__TASK OBJECTIVE__.
According to the forum thread on summarizing mean, SD and CI, which argument of t.test can be supplied to adjust the confidence level, and what is the level by default? Please answer in one sentence.

__EXTRACT TO READ__.
******************************

Summarizing mean, SD and CI of many variable

Mdavidjolly · February 25, 2022, 2:34pm

I have a data set with 15 numerical variabel (SP_1, SP_2, SP_3, SP_4.....SP_15)
Each variable has 20 observations each.

I would like to create a table with; variable, mean, SD and confidence interval.

dvetsch75 · February 25, 2022, 3:21pm

I think you want dplyr::group_by and dplyr::summarize, along with tidyr::pivot_longer. If you need to adjust the confidence level, you can supply the conf.level argument to t.test (by default it is set to 95%).

library(dplyr)
library(tidyr)

# Creating a dataset like yours with 15 variables and 20 observations
df <- data.frame(
    replicate(
        15,
        runif(20)
    )
)

df %>% 
    pivot_longer(
        cols = everything()

******************************

__PROVIDED MATERIAL__.
First-principles data

## PdIr9W2 (P4/mmm)
r²SCAN results
absorption cross section per particle volume (C_abs/V) for a small sphere immersed in water, 400 to 700 nm: 7.2 μm²/μm³
absorption cross section per particle volume (C_abs/V) for a small sphere immersed in water, 700 to 1350 nm: 2.5 μm²/μm³

## RhAl3S6 (R-3)
r²SCAN results
energy above hull (E_hull): 81 meV per atom
cohesive energy (E_coh): 4.40 eV atom⁻¹
density: 3.57 g/cm^3

## Zn2Pt8Ge (C2/m)
r²SCAN results
reflectivity at 450 nm: 57 %
reflectivity at 550 nm: 60 %
reflectivity at 633 nm: 62 %
reflectivity at 650 nm: 63 %

## PdHf4 (I4/mmm)
r²SCAN results
width of the hyperbolic region: 0.00 eV
⟨ε_2^inter⟩ (800–2500 nm): 45

## PtIrRh2 (R-3m), 193Ir Mössbauer parameters
r²SCAN results
Ir IS vs. Ir metal: 0.47 mm/s

## K2PbUO6 (Fm-3m)
r²SCAN results
electron effective mass m_n* (density of states): 41 m_0
conduction-band effective DOS at room temperature: 6.6e+21 cm⁻³
ΔE to next CB: 0.01 eV
hole eff. mass: 1.6 m_0
hole density-of-states effective mass: 11 m_0
valence band effective density of states N_v at room temperature: 9.6e+20 cm⁻³

## Am2Mn2RaO7 (I4/mmm)
r2SCAN+U results
formation enthalpy: -2.71 eV atom⁻¹

## Ga2Cu3Dy (P6/mmm)
r²SCAN results
D(E_F): 0.41 per eV per atom

## FeTa3 (Pm-3n)
r²SCAN results
imaginary part of the dielectric constant due to interband transitions at 0.5 eV: 90
imaginary part of the dielectric constant due to interband transitions at 0.75 eV: 89
imaginary part of the dielectric constant due to interband transitions at 1 eV: 68
imaginary part of the dielectric constant due to interband transitions at 1.25 eV: 54
imaginary part of the dielectric constant due to interband transitions at 1.5 eV: 54
imaginary part of the dielectric constant due to interband transitions at 2 eV: 34

## SnPdSe4 (P2/m)
r2SCAN+rVV10 results
electric field gradient V_zz at Sn: -4.50 ×10²¹ V/m²
quadrupole asymmetry parameter for tin: 0.34

## Al6Ir5Rh (Cmmm)
r²SCAN results
elastic stiffness constant C11: 421 GPa
elastic stiffness constant C12: 143 GPa
elastic stiffness constant C13: 177 GPa
elastic stiffness constant C22: 420 GPa
elastic stiffness constant C23: 177 GPa
elastic stiffness constant C33: 375 GPa

## Y2VPt9 (P4/mmm)
r²SCAN results
average partial charge on yttrium by Bader partitioning: 1.80 e
average partial charge on vanadium by Bader partitioning: 1.44 e
average partial charge on platinum by Bader partitioning: -0.56 e

## MgCuGe2O6 (C2/c)
r2SCAN+U results
energy above hull (E_hull): 36 meV per atom
density: 4.96 g/cm^3

## C9H14CdN3NaO10 (P-1)
r2SCAN+rVV10 results
electric field gradient V_zz at Na: 0.74 ×10²¹ V/m²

******************************

__RESPONSE__.
The conf.level argument can be supplied to t.test, and the confidence level is set to 95% by default.